** PROBLEM DETAILS **
In the records below, find the line that contains "A: The volume per atom is 13.3 Å³/atom." and the line that contains "Measurements on InCuO2", then retype exactly those two lines and every line between them.

+++ MATERIAL SHOWN

Simulation summary

| crystal | space group | system | observed | method | remark | result |
|---|---|---|---|---|---|---|
| Cd4ZnS5 | R3m | (11-20) surface | - | r2SCAN+rVV10 | - | ionization potential (IP) 6.28 eV |
| scheelite-type HfSiO4 | I41/a | - | density = 7.76 g/cm³ (scheelite type) | r2SCAN | - | density ρ 7.71 g/cc; energy relative to competing phases 71 meV per atom; E_coh 7.11 eV atom⁻¹ |
| Ag2MnSiS4 | I-4 | - | - | r2SCAN | - | largest d_33 over all crystal orientations 9.0 pC/N; maximum longitudinal piezoelectric stress coefficient 0.34 C/m²; maximum effective transverse piezoelectric coefficient e31,f 0.44 C/m²; hydrostatic piezoelectric coefficient d_h 0.0 pC/N; highest piezoelectric charge constant in shear 20.3 pC/N |
| ordered Mg0.25Zn0.75O | Cm | - | - | B3LYP, of the electrons alone, at long wavelengths | - | linear birefringence 0.015; real part of the refractive index 1.867 |
| Y2CrO6 | I-42m | - | - | r2SCAN+U | - | optical dielectric constant 4.06; lowest optical phonon frequency at Γ 74 1/cm; highest Γ-point phonon frequency including LO–TO splitting 1050 1/cm; maximum principal refractive index n_max 2.02; average frequency ω_avg of the polar lattice vibrations 137 1/cm |
| chalcopyrite MgSiP2 | I-42d | - | band gap = 2.34 eV (chalcopyrite, UV-vis-NIR transmittance), density = 2.29 g/cm³ (chalcopyrite, from lattice constants) | HSEsol | - | calculated smallest valence-to-conduction band separation at the same k-point 1.85 eV; density ρ 2.32 g/cc; energy relative to competing phases -65 meV per atom |
| Th3P4-type La3Te4 | - | - | - | PBEsol | - | density ρ 7.13 g/cc; energy relative to competing phases -17 meV per atom; density of states at the Fermi level 0.89 per eV per atom |
| BaGaF5 | P212121 | - | - | an optimally tuned hybrid (PBE-based, with a spin-orbit correction) | - | excess of the minimum direct energy gap over E_g as predicted by the optimally tuned hybrid 0.00 eV |
| PrSi2 | I41/amd | - | - | r2SCAN | 4f moments left out | magnetic moment 0.00 μB/atom |
| D03 Ta3W | - | - | - | Eliashberg theory (on r2SCAN's linear response, with PBEsol's spin-orbit correction) | - | clean-limit coherence length (r2SCAN, with any SOC correction) 185 nm; electron–phonon coupling constant times mean square phonon energy (r2SCAN, including any spin–orbit correction) 158 meV²; r2SCAN logarithmically averaged phonon energy ħω_log, with the spin-orbit coupling correction if any 13.9 meV |
| CaCr4C4 | I4/m | - | - | r2SCAN | - | formation energy -0.07 eV atom⁻¹ |
| ZnMnCl4 | P21/c | - | - | r2SCAN+U+rVV10 | - | rigidity modulus 12 GPa; tensile modulus 31 GPa |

DFT results

T2-MgAl2C2 (P-3m1), +2% uniaxial strain along [11-20] / GGA-PBEsol / mean electron mass 0.36 electron masses
potassium bromide (Fm-3m, No. 225), on the lattice of RbBr / r²SCAN / mean electron mass 0.42 electron masses [experimental value: unstrained KBr (Fm-3m): electron mass = 0.7 m_e (polaron, cyclotron resonance)]
B1 rubidium hydride / GGA-PBEsol / mean electron mass 0.46 electron masses
CaMg2N2 (P-3m1) / r²SCAN / mean electron mass 0.25 electron masses
cubic perovskite caesium cadmium bromide / GGA-PBEsol / mean electron mass 0.14 electron masses
layered α-lithium aluminum oxide, +1.6% biaxial strain in the (11-20) plane / GGA-PBE / mean electron mass 0.50 electron masses
cubic cerium dioxide, +2% uniaxial strain along [111] / LAK (remark: doubtful) / mean electron mass 3.74 electron masses
cubic perovskite CsHgF3 (Pm-3m), at 2.5 GPa / WC / mean electron mass 0.35 electron masses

Simulation summary

## K3Na8Fe(NO3)2(SO4)6·6H2O [R-3]
r2SCAN+U+rVV10 results
remark: the magnetic order is undecided
net magnetization: 0.07 Bohr magnetons per atom

## TlBi [P2₁/m, no. 11]
r2SCAN+rVV10 results
net magnetization: 0.00 Bohr magnetons per atom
Computed values

Compound, Space group, Case, Theory, Calculated largest energy gap near the Fermi level [eV], Calculated ε(lowest unoccupied) − ε(highest occupied) [eV], net spin magnetic moment per cell [μB], Maximum local spin moment [μB]
AlC2KO6, No. 148, "N replacing O, 4.17% N doping", DFT-HSE06, 3.834, 3.834, 1, 0.462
Task: estimate the r²SCAN result for orthorhombic Si6C5Ge [Pmm2].
Answer: volume per atom 11.6 Å³/atom

Q: What does LDA give for 2H-InCuO2 [P6_3/mmc]?
A: The volume per atom is 13.3 Å³/atom.
Measurements on InCuO2 (R-3m) find a volume of 13.60 Å³/atom (diffraction).

Task: estimate the SevenNet-l3i5 (machine-learned potential) result for hexagonal MoPb2 intermetallic [P6_222] (remark: doubtful: it relaxed to a cell whose proportions differ from the given one's by over 8%).
Answer: volume per atom 23.6 Å³/atom

Q: What does GGA-PBEsol give for ZnTa2O6 [C2]?
A: The volume per atom is 12.4 Å³/atom.
Experiment gives ZnTa2O6 (Pbcn) a volume of 11.32 Å³/atom (diffraction).

Task: estimate the r²SCAN result for rock-salt SrTe.
Answer: volume per atom 37.7 Å³/atom

Q: What does PET-MAD-S 1.6 (machine-learned potential) give for trigonal Sn2CGe [P3m1]?
A: The volume per atom is 21.9 Å³/atom.

Task: estimate the LDA result for thortveitite (Sc2Si2O7) [C2/m].
Answer: volume per atom 11.2 Å³/atom
Experiment gives it a volume of 11.47 Å³/atom (diffraction).

Task: estimate the GGA-PBEsol result for L12 Cu3Au [Pm-3m].
Answer: volume per atom 12.8 Å³/atom
As measured, it has a volume of 13.08 Å³/atom (diffraction).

++++++

** TASK RESULT **
A: The volume per atom is 13.3 Å³/atom.
Measurements on InCuO2 (R-3m) find a volume of 13.60 Å³/atom (diffraction).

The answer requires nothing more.